Find the line holding "B1 Ca1 N1 Pt1" in the entries below. Give it again exactly, along with every line after it up to and including the line holding "group Pmm2, no.".

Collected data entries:
----

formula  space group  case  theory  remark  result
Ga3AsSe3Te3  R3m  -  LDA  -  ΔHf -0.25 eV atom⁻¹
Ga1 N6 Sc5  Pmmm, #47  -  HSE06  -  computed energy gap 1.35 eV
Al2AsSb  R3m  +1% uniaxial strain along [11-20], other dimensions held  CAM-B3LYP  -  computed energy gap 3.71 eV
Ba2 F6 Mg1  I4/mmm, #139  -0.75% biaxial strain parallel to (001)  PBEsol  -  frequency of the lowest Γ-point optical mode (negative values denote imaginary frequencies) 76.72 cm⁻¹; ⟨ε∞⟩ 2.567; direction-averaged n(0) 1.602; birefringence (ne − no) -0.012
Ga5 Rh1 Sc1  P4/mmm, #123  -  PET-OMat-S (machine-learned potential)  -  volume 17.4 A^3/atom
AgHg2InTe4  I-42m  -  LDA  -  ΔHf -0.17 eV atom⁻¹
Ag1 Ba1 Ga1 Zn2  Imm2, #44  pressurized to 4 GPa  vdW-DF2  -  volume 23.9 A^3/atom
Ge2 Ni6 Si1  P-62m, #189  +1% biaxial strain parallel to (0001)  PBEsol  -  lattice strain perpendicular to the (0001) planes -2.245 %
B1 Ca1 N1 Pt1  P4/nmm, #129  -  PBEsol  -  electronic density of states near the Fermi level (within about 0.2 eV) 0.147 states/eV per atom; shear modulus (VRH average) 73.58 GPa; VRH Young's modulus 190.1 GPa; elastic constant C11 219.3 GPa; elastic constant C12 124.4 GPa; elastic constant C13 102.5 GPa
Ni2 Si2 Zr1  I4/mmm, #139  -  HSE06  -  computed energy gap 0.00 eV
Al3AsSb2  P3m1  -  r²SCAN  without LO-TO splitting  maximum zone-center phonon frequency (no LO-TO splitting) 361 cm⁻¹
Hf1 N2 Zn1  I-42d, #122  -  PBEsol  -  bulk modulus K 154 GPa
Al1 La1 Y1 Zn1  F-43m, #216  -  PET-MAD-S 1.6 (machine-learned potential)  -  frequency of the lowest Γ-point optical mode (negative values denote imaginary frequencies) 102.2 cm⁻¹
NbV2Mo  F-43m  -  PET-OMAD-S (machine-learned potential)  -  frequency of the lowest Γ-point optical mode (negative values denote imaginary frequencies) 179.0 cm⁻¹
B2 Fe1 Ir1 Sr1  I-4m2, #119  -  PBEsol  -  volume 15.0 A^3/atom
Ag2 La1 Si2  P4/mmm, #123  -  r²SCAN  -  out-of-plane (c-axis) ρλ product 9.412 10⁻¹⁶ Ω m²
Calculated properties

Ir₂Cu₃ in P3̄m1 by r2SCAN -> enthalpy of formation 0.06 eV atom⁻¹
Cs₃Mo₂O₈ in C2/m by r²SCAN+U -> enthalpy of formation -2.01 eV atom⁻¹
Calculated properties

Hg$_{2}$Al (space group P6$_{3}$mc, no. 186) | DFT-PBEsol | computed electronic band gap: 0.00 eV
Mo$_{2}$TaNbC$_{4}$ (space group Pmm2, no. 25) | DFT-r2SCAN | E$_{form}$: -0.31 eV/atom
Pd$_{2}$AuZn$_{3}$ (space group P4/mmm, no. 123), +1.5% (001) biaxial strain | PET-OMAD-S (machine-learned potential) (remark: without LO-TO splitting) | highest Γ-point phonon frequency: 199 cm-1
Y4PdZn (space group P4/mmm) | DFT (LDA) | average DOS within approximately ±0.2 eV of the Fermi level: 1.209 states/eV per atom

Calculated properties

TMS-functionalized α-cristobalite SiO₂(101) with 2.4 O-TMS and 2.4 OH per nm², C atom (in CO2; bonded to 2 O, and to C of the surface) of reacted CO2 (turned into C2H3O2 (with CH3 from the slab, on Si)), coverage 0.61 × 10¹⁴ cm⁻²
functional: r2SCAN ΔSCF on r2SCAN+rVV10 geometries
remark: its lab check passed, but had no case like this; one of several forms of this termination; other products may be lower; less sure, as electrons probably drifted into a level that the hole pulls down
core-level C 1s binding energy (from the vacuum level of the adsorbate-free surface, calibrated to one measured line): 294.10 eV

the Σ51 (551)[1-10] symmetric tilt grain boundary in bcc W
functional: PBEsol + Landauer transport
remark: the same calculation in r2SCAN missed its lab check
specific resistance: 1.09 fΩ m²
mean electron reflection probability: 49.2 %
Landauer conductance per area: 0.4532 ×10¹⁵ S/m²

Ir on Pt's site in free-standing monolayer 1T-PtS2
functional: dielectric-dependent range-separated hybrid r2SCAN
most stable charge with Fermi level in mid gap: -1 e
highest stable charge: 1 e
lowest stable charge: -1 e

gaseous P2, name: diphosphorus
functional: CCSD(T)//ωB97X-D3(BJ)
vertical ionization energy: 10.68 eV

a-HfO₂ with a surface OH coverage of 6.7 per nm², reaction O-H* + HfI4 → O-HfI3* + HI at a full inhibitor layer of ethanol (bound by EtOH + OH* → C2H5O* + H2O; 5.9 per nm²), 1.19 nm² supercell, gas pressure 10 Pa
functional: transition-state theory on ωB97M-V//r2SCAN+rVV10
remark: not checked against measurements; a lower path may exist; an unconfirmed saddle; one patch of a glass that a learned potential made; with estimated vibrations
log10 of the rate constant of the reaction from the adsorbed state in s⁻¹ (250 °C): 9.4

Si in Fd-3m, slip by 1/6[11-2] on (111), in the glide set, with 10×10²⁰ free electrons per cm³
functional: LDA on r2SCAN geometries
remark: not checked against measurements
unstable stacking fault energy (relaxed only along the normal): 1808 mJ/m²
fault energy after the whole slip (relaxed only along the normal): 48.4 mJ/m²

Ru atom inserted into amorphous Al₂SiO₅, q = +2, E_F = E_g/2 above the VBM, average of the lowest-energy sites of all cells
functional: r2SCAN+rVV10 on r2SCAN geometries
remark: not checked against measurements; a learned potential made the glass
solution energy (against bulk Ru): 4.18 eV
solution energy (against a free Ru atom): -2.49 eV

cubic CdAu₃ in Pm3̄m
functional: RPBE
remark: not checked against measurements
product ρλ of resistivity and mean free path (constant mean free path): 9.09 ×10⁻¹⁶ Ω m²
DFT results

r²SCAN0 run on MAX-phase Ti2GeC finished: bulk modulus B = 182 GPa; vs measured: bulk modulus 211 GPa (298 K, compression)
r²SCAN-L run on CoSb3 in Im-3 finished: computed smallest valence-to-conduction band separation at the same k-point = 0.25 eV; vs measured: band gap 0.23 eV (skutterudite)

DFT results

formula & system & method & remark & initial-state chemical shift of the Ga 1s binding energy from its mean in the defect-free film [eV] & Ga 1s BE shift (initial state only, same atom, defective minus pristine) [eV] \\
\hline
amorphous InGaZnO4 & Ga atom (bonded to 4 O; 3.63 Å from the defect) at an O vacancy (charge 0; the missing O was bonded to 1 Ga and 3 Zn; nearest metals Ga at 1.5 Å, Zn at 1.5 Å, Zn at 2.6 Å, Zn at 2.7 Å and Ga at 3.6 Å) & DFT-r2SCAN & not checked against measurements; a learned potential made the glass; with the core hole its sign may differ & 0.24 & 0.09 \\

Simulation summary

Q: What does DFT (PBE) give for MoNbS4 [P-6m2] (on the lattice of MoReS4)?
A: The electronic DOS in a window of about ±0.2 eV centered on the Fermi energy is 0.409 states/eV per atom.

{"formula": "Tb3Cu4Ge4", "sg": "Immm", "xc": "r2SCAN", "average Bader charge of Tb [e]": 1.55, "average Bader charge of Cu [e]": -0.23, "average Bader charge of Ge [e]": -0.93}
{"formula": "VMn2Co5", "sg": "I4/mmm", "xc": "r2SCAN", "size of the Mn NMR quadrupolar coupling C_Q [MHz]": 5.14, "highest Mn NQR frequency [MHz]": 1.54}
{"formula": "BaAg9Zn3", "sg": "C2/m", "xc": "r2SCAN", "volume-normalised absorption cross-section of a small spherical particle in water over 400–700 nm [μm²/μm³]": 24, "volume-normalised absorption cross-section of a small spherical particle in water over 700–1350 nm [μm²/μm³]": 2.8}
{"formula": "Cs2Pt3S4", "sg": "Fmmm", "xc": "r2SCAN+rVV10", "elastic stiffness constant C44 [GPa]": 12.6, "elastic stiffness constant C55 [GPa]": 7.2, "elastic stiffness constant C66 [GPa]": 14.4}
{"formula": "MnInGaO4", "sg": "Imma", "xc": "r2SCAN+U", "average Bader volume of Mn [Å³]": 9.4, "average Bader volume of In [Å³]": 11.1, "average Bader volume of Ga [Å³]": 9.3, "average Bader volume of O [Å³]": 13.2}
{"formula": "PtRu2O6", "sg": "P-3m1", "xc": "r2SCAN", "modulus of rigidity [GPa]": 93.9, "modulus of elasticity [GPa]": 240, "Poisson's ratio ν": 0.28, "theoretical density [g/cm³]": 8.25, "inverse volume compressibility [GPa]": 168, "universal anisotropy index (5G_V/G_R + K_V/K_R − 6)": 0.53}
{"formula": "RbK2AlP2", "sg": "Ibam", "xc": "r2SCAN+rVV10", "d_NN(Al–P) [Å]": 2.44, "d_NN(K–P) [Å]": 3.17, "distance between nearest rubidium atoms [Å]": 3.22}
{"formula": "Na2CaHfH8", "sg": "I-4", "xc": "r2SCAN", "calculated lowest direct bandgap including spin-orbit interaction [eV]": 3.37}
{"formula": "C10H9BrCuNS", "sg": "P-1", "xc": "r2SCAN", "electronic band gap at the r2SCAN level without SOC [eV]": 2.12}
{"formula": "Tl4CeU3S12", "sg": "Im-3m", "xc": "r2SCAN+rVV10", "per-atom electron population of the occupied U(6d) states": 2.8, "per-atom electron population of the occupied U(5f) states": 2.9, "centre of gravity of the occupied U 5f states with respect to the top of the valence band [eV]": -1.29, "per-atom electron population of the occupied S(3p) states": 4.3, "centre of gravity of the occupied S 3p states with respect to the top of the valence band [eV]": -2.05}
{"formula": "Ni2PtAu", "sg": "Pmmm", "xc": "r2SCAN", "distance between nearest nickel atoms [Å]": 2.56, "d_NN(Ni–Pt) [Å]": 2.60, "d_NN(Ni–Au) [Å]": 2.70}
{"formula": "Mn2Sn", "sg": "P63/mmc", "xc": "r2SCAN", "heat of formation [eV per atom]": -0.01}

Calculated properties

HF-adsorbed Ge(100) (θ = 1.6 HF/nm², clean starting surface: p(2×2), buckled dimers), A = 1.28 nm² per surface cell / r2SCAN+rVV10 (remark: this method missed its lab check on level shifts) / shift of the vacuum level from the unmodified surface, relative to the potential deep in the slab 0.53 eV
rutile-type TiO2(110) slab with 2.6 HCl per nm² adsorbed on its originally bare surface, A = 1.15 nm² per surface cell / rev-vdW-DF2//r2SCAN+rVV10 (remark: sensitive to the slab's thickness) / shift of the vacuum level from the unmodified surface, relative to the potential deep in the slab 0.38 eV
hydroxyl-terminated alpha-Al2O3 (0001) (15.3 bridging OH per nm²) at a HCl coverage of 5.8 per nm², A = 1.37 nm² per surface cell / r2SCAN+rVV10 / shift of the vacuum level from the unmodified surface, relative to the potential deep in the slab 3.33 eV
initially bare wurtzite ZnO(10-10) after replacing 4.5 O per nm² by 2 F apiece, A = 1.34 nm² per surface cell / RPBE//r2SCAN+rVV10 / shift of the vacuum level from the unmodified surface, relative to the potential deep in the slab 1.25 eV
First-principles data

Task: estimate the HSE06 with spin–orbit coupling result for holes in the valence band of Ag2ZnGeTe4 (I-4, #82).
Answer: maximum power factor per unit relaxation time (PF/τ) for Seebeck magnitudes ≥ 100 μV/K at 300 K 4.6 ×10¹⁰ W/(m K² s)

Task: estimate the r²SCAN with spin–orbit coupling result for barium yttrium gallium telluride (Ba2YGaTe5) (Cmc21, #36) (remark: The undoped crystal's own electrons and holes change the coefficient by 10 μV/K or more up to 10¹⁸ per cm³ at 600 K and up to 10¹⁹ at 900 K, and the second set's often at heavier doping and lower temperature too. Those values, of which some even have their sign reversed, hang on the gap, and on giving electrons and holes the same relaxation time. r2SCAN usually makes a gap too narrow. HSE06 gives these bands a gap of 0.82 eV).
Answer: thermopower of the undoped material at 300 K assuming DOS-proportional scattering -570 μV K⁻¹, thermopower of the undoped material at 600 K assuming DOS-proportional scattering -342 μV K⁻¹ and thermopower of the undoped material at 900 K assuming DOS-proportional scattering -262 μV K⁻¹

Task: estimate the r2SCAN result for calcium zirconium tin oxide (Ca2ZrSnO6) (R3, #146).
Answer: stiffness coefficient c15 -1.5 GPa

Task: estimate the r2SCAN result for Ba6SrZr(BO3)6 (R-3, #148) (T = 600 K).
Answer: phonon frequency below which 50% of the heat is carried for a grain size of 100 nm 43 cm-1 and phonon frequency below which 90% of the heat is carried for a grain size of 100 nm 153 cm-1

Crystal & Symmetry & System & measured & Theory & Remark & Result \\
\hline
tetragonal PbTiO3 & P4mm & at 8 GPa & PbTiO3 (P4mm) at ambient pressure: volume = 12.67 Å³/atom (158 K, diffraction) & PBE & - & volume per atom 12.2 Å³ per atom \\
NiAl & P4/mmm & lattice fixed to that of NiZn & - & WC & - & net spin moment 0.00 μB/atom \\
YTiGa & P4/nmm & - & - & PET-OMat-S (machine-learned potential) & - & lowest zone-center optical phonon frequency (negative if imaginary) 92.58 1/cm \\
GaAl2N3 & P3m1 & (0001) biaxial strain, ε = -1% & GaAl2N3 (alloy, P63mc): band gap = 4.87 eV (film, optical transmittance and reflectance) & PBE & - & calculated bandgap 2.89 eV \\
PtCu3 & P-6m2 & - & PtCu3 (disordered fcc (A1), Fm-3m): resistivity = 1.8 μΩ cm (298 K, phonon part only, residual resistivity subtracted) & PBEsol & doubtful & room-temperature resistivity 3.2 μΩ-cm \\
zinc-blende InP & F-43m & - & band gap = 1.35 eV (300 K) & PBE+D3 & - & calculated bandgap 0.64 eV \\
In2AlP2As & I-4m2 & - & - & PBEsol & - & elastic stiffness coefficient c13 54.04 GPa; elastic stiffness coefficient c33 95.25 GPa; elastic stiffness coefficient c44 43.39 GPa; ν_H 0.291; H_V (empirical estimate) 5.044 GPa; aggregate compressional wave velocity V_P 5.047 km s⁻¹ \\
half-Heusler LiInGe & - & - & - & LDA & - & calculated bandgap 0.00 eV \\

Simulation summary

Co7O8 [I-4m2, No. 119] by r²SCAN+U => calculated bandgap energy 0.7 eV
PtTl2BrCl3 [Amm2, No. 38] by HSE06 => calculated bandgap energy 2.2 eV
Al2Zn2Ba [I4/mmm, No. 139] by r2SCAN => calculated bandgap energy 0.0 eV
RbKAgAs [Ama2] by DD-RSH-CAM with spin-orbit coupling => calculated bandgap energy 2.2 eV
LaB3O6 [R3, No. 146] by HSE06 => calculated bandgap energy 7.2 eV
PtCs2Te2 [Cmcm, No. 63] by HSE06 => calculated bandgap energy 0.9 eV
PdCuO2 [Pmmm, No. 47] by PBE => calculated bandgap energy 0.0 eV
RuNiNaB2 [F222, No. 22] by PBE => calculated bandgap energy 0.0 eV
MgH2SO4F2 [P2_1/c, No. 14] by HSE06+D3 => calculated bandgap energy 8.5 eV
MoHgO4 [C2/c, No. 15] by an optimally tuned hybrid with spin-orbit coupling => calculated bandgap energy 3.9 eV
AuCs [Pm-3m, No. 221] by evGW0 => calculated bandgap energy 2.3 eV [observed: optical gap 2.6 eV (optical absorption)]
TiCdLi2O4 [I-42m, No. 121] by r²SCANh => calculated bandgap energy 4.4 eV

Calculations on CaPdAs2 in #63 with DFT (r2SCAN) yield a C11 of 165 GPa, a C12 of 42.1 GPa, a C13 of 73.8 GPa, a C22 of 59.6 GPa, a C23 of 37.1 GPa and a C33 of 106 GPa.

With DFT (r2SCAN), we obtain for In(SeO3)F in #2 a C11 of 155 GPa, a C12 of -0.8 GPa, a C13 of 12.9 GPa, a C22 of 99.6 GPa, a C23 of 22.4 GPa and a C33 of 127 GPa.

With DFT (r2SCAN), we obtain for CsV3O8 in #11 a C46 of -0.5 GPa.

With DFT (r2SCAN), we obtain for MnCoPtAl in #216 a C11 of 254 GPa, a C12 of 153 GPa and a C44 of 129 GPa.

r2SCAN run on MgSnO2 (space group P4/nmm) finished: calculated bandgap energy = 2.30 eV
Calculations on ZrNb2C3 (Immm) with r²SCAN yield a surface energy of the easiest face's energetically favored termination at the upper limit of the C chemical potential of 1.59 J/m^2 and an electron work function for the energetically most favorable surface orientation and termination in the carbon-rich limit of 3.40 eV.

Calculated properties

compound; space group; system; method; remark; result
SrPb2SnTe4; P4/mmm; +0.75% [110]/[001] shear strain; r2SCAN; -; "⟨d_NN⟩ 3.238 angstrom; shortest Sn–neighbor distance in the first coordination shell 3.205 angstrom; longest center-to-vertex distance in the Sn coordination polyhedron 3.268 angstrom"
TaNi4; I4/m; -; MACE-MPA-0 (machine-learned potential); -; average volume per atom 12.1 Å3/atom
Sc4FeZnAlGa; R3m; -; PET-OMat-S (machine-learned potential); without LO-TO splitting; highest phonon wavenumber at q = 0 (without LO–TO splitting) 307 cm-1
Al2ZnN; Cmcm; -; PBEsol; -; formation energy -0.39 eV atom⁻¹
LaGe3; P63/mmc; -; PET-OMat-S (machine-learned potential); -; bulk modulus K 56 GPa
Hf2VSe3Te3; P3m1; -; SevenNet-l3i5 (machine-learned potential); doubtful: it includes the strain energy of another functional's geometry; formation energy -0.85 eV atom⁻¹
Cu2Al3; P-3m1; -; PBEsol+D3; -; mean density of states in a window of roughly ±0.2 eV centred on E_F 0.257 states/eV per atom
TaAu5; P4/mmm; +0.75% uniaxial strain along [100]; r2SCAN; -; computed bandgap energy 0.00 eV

----

[Task response]
B1 Ca1 N1 Pt1  P4/nmm, #129  -  PBEsol  -  electronic density of states near the Fermi level (within about 0.2 eV) 0.147 states/eV per atom; shear modulus (VRH average) 73.58 GPa; VRH Young's modulus 190.1 GPa; elastic constant C11 219.3 GPa; elastic constant C12 124.4 GPa; elastic constant C13 102.5 GPa
Ni2 Si2 Zr1  I4/mmm, #139  -  HSE06  -  computed energy gap 0.00 eV
Al3AsSb2  P3m1  -  r²SCAN  without LO-TO splitting  maximum zone-center phonon frequency (no LO-TO splitting) 361 cm⁻¹
Hf1 N2 Zn1  I-42d, #122  -  PBEsol  -  bulk modulus K 154 GPa
Al1 La1 Y1 Zn1  F-43m, #216  -  PET-MAD-S 1.6 (machine-learned potential)  -  frequency of the lowest Γ-point optical mode (negative values denote imaginary frequencies) 102.2 cm⁻¹
NbV2Mo  F-43m  -  PET-OMAD-S (machine-learned potential)  -  frequency of the lowest Γ-point optical mode (negative values denote imaginary frequencies) 179.0 cm⁻¹
B2 Fe1 Ir1 Sr1  I-4m2, #119  -  PBEsol  -  volume 15.0 A^3/atom
Ag2 La1 Si2  P4/mmm, #123  -  r²SCAN  -  out-of-plane (c-axis) ρλ product 9.412 10⁻¹⁶ Ω m²
Calculated properties

Ir₂Cu₃ in P3̄m1 by r2SCAN -> enthalpy of formation 0.06 eV atom⁻¹
Cs₃Mo₂O₈ in C2/m by r²SCAN+U -> enthalpy of formation -2.01 eV atom⁻¹
Calculated properties

Hg$_{2}$Al (space group P6$_{3}$mc, no. 186) | DFT-PBEsol | computed electronic band gap: 0.00 eV
Mo$_{2}$TaNbC$_{4}$ (space group Pmm2, no. 25) | DFT-r2SCAN | E$_{form}$: -0.31 eV/atom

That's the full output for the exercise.